**Work to be completed**
Find the line containing "A (110) slab" in the records below. Copy exactly that line and each one after it, ending at the line containing "Co 2.016 4.255 5.906", and nothing more.
[Available data — start]
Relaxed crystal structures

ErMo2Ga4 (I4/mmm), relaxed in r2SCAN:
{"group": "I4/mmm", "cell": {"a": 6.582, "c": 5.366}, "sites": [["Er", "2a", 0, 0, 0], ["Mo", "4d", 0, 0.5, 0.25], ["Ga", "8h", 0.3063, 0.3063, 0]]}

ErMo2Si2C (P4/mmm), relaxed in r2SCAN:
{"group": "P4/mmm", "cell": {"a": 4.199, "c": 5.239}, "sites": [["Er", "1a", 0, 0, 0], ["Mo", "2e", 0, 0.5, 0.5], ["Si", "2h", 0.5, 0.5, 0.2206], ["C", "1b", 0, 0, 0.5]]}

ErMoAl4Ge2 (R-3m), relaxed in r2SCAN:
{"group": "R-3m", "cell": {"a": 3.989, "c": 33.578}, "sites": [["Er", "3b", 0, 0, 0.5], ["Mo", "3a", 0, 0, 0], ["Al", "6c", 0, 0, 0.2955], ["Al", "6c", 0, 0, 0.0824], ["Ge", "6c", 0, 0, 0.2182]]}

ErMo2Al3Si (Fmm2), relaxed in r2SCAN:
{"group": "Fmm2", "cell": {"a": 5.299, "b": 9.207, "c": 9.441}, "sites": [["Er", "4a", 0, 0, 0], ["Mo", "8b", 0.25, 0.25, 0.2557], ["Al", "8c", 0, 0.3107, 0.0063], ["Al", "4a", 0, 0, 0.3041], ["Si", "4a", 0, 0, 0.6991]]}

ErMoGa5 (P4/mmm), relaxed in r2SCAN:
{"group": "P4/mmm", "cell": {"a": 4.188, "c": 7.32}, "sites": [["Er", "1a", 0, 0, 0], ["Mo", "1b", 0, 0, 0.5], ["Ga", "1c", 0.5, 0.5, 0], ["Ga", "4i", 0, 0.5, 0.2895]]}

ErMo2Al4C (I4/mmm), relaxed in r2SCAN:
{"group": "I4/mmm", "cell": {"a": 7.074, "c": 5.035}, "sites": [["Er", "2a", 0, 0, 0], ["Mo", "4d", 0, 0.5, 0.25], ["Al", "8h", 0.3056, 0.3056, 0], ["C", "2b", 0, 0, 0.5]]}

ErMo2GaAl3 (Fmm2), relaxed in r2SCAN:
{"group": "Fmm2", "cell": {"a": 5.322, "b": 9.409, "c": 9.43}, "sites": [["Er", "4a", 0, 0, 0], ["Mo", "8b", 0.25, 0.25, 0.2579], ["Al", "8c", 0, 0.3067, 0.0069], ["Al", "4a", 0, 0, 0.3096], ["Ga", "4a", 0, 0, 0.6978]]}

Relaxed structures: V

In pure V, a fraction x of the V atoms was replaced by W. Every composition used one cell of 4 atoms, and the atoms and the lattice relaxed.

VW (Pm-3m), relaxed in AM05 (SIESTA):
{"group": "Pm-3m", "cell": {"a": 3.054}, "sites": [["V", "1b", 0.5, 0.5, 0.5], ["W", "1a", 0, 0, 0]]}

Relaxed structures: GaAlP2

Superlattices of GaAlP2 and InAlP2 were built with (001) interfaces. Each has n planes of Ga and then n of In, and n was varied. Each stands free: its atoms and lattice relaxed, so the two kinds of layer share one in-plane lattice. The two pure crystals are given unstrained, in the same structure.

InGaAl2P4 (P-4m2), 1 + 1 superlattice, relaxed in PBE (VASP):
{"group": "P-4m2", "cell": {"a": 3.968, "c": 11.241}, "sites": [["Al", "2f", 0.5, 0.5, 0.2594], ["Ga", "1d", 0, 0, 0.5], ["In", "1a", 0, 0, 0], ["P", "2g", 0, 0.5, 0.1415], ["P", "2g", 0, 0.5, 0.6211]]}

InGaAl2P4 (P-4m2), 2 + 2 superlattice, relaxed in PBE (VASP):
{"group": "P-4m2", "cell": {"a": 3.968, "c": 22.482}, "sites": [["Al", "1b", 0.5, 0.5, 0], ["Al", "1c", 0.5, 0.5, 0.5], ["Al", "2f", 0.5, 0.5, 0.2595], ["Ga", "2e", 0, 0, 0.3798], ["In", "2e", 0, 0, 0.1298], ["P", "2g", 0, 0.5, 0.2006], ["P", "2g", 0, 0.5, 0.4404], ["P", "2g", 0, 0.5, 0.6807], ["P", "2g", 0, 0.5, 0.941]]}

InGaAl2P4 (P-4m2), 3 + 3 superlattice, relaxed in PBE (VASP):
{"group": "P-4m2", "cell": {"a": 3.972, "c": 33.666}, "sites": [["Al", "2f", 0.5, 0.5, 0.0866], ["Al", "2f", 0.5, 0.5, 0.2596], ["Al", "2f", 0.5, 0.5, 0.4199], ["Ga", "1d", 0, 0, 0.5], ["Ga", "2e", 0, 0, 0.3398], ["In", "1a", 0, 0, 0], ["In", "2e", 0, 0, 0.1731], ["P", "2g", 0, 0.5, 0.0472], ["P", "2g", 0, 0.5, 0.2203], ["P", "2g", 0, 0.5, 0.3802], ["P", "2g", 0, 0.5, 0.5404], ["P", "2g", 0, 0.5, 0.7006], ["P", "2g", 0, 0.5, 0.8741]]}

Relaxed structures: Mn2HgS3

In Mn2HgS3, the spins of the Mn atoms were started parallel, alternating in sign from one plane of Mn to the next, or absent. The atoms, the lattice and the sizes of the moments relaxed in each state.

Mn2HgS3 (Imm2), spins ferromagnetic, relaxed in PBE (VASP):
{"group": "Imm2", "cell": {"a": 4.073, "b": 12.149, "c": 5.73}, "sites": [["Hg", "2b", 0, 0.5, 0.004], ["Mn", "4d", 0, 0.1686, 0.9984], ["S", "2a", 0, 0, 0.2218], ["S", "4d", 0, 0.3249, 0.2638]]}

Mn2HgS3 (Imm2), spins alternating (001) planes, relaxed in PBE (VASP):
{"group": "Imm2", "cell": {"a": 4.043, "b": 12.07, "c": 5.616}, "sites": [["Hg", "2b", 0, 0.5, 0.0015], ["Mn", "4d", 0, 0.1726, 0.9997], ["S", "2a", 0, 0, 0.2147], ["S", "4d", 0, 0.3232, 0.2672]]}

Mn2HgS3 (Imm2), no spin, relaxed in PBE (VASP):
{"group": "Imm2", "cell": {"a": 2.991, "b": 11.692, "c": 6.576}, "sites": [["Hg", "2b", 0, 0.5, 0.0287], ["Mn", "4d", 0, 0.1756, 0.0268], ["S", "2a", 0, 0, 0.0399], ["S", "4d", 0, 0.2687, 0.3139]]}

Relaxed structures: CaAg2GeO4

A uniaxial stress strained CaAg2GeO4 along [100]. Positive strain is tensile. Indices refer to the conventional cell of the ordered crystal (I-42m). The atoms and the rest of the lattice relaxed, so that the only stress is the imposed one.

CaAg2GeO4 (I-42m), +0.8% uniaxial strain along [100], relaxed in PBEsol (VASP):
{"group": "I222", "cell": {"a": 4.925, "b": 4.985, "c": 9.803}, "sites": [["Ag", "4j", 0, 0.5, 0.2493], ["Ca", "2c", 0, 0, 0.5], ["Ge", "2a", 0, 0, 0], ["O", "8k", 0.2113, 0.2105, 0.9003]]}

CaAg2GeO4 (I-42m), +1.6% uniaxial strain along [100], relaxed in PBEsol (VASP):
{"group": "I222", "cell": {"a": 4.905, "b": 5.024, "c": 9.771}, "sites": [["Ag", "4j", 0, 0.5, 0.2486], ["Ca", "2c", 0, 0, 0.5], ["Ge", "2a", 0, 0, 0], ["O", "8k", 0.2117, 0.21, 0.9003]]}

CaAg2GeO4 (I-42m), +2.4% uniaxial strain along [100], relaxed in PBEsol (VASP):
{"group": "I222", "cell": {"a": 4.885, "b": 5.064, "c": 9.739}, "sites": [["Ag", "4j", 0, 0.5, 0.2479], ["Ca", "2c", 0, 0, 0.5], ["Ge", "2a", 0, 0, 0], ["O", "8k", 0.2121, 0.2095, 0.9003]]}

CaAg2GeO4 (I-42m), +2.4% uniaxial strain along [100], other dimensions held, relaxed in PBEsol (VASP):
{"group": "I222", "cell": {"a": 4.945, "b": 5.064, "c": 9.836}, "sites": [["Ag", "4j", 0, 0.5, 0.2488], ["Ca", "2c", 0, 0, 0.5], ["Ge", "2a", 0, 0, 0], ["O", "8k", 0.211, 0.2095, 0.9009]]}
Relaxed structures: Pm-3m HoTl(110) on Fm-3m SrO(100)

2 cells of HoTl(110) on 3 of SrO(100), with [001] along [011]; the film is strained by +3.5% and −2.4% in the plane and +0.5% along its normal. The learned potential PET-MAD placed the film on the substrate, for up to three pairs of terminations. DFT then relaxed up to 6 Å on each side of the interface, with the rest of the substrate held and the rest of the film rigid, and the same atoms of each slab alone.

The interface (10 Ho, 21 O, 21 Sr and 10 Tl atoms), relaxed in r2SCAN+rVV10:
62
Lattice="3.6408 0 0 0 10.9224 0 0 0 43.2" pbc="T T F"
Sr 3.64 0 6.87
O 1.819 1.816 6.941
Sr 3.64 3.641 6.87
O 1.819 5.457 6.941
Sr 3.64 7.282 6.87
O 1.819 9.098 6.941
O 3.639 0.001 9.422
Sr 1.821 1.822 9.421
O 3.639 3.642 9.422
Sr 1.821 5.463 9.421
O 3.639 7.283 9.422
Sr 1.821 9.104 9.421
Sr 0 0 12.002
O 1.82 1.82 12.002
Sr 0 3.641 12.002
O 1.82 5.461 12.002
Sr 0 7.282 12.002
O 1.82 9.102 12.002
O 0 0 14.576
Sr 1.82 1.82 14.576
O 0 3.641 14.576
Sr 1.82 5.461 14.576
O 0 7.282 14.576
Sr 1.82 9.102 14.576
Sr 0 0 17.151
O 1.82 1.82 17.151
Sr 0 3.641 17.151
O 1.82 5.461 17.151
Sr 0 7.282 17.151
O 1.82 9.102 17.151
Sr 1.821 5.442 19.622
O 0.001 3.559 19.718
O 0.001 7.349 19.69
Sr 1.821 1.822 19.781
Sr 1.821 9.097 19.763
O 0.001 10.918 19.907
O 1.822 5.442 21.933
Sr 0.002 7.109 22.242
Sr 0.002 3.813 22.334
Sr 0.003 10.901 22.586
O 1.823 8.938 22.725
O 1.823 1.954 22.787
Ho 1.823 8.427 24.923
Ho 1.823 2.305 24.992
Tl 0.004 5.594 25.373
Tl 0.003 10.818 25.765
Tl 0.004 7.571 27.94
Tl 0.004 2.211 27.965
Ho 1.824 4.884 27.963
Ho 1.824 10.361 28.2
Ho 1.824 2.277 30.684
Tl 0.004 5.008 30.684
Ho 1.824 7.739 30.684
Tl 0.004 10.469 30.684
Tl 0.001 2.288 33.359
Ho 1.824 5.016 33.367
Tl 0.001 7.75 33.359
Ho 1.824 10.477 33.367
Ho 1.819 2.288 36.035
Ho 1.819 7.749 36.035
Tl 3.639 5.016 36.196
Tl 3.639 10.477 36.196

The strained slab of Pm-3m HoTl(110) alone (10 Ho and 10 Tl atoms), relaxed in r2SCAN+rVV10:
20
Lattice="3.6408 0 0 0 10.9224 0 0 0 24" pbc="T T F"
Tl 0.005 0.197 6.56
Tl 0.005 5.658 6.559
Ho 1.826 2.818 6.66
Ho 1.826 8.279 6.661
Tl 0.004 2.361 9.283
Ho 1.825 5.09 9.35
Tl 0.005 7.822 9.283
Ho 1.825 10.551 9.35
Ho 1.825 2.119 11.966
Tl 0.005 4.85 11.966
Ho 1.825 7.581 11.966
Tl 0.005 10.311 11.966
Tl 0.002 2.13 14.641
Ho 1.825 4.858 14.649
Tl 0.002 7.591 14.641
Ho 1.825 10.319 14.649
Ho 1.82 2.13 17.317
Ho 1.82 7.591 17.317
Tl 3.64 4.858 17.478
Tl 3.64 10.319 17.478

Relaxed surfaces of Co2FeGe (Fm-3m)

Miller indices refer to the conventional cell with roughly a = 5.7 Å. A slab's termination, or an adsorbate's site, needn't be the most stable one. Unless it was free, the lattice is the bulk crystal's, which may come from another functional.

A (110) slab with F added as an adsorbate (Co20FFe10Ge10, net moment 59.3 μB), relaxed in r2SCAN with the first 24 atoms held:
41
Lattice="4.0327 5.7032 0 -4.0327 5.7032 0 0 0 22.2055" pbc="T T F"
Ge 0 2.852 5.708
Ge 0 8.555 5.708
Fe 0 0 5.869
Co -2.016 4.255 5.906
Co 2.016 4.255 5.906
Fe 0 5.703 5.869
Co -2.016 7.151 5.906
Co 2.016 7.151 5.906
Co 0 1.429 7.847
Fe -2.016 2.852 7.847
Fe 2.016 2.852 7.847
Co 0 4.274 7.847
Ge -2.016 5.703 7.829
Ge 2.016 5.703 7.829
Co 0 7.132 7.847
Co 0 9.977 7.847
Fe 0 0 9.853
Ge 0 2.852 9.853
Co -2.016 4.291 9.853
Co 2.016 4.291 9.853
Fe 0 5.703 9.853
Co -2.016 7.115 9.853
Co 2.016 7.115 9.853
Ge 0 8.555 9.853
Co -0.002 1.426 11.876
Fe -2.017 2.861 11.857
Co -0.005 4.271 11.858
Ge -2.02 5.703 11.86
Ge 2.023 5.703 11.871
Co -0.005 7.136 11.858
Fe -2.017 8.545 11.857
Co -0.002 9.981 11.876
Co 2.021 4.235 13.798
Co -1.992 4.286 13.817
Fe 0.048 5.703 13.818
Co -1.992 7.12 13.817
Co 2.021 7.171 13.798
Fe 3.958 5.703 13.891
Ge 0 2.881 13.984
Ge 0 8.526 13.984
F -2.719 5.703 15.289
[Available data — finish]
**Answer to the problem**
A (110) slab with F added as an adsorbate (Co20FFe10Ge10, net moment 59.3 μB), relaxed in r2SCAN with the first 24 atoms held:
41
Lattice="4.0327 5.7032 0 -4.0327 5.7032 0 0 0 22.2055" pbc="T T F"
Ge 0 2.852 5.708
Ge 0 8.555 5.708
Fe 0 0 5.869
Co -2.016 4.255 5.906
Co 2.016 4.255 5.906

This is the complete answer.